Virginia Magazine of History and Biography
Volume 110 / Number 1
ABSTRACT:
Appalachia Before Mr. Peabody: Some Recent Literature on the Southern Mountain Region
- By Kenneth W. Noe, pp. 5–34
Over the last thirty years, while American popular culture's view of the region called Appalachia have remained stagnant,
scholarly interpretations have evolved. Rejecting assessments that blamed Appalachian poverty on mountain culture, scholars
created in the 1970s and early 1980s a "Revisionist" school of thought that championed native ways while focusing on the
ruthless outside exploitation of mountain resources as the reason for regional problems.

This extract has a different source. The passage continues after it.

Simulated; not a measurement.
{"formula": "YZrFe6B4", "space_group": "Pmmm", "property": "orbital make-up of the electronic states", "method": {"name": "r²SCAN, with Löwdin's projections of the states", "program": "our DFT code", "known_error": "In our tests on 61 crystals, our DFT code and VASP agreed within 0.05 eV on a centre and 1 point on a share nine times in ten, but another choice of orbitals often changes a share by 10 to 60% of itself, and typically moves a centre by 0.1 eV, or by 0.3 for an early metal's d and 0.7 for a metal's p."}, "notes": ["Our DFT code projects the states on free atoms' orbitals, made orthogonal by Löwdin's method, and our own script averages over energy, so counts and shares are approximate.", "A shell's centre is the mean energy of the middle 80% of its filled states, over all its element's atoms, and its marks are the means around their 10% and 90% points. Its count includes its share of the bonds, so a formally empty shell has one too.", "Energies are from the Fermi level, and states are counted down to −12 eV, or −17 for Y 4d, Zr 4d and B 2p. A shell may have gaps between its marks, so its centre is a mean and needn't be a level. Weight in a distant band can pull a mark far out, and the centre too.", "Densities of states are of both spins, and are converged to about 5%, except beside narrow peaks and in dips. Those at the Fermi level are averaged over about 0.1 eV, so beside a steep edge they take in its tail.", "The rest of the states lies in shells that aren't named, such as most elements' outer s, or in no orbital, as between the atoms. Most metals' empty p shells aren't projected on, so their neighbours' counts and shares take in part of that weight.", "The d shell of Y is wide enough to take in part of the neighbours' states, so its weight in the filled states and at the Fermi level can be too high.", "The remaining notes are on the crystal's structure and ground state.", "r²SCAN puts the magnetic metals Cr, Fe and Co too low in energy beside many of their compounds, so one that has been made can seem unstable, most of all where that element is among its competing phases.", "r²SCAN can give a metal moments that are too large, or that the real one lacks, and can choose the wrong order."], "structure": {"cell": {"a": 3.241, "b": 4.872, "c": 8.416}, "sites": [["Y", "1a", 0, 0, 0], ["Zr", "1g", 0, 0.5, 0.5], ["Fe", "1d", 0.5, 0, 0.5], ["Fe", "1f", 0.5, 0.5, 0], ["Fe", "4v", 0.5, 0.2522, 0.2555], ["B", "2q", 0, 0, 0.3397], ["B", "2r", 0, 0.5, 0.1719]], "relaxed_in": "r²SCAN", "starting_structure": "a calculated one, made by putting other elements into a structure from the Materials Project or the Crystallography Open Database and relaxing it with the learned potential PET-OMat"}, "values": {"filled_shells": {"Y 4d": {"electrons_per_atom": 2.3, "centre_eV": -2.89, "lower_mark_eV": -7.6, "upper_mark_eV": -0.8}, "Zr 4d": {"electrons_per_atom": 3.0, "centre_eV": -2.94, "lower_mark_eV": -6.8, "upper_mark_eV": -0.8}, "Fe 3d": {"electrons_per_atom": 6.7, "centre_eV": -2.78, "lower_mark_eV": -5.0, "upper_mark_eV": -0.9}, "B 2p": {"electrons_per_atom": 2.7, "centre_eV": -3.91, "lower_mark_eV": -6.6, "upper_mark_eV": -1.3}}, "states_at_the_fermi_level_per_eV_per_atom": 0.49, "mean_states_per_eV_per_atom_in_ranges_from_the_fermi_level": {"−1.5 to 0 eV": 0.61, "−0.3 to 0 eV": 0.42, "0 to 0.3 eV": 0.56, "0 to 1.5 eV": 0.79}, "shares_at_the_fermi_level_percent": {"Fe 3d": 77, "B 2p": 8, "Zr 4d": 6, "Y 4d": 3, "the rest": 5}, "states_at_the_fermi_level_per_eV_per_atom_of_its_element": {"Y 4d": 0.18, "Zr 4d": 0.34, "Fe 3d": 0.75, "B 2p": 0.12}}, "ground_state": {"method": "r²SCAN", "program": "our DFT code", "energy_above_hull_meV_per_atom": 170, "magnetic_order": "ferromagnetic"}, "notes_on_the_results": {"notes": ["Within 1.5 eV of the Fermi level the density of states, per eV and atom and averaged over about 0.1 eV, is highest (1.11) at +0.75 eV. It stays above half of that from +0.18 to +1.48 eV. Within 1.5 eV of the Fermi level it is lowest (0.40) at −0.25 eV."]}, "run_times": {"this_property": ["Our DFT code, r²SCAN single point with density of states (12 atoms, 385 k-points, 2,240-point k-mesh for the density of states, spin-polarised): 79 s on 16 vCPUs (AMD EPYC)."]}}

In focusing on industrialization in the
mountains, however, the early Revisionists failed to fully delineate the character of mountain culture during the pre-industrial
period, roughly that era before 1880. A new generation of scholars, largely becoming active in the 1980s, have done much
to fill that gap in the literature. This bibliographic essay explores their writings, with special emphasis on works written over
the last ten years. The view of Appalachia that emerges is a complex one. The region contained both self-sufficient farmers
and nascent industrialists, although scholars debate the relative importance of each. The presence of Native Americans and
African American slaves created a tri-racial society. As slavery existed in antebellum mountain communities, so did the politics
of slaveholding. Never isolated from the rest of the United States, mountaineers watched the gathering sectional crisis with
growing alarm. When the Civil War came, they responded in equally complex ways, many supporting the Union but many
others aligning themselves with the Confederacy. While scholarship has answered many questions about pre-industrial
mountain life, much work remains to be done.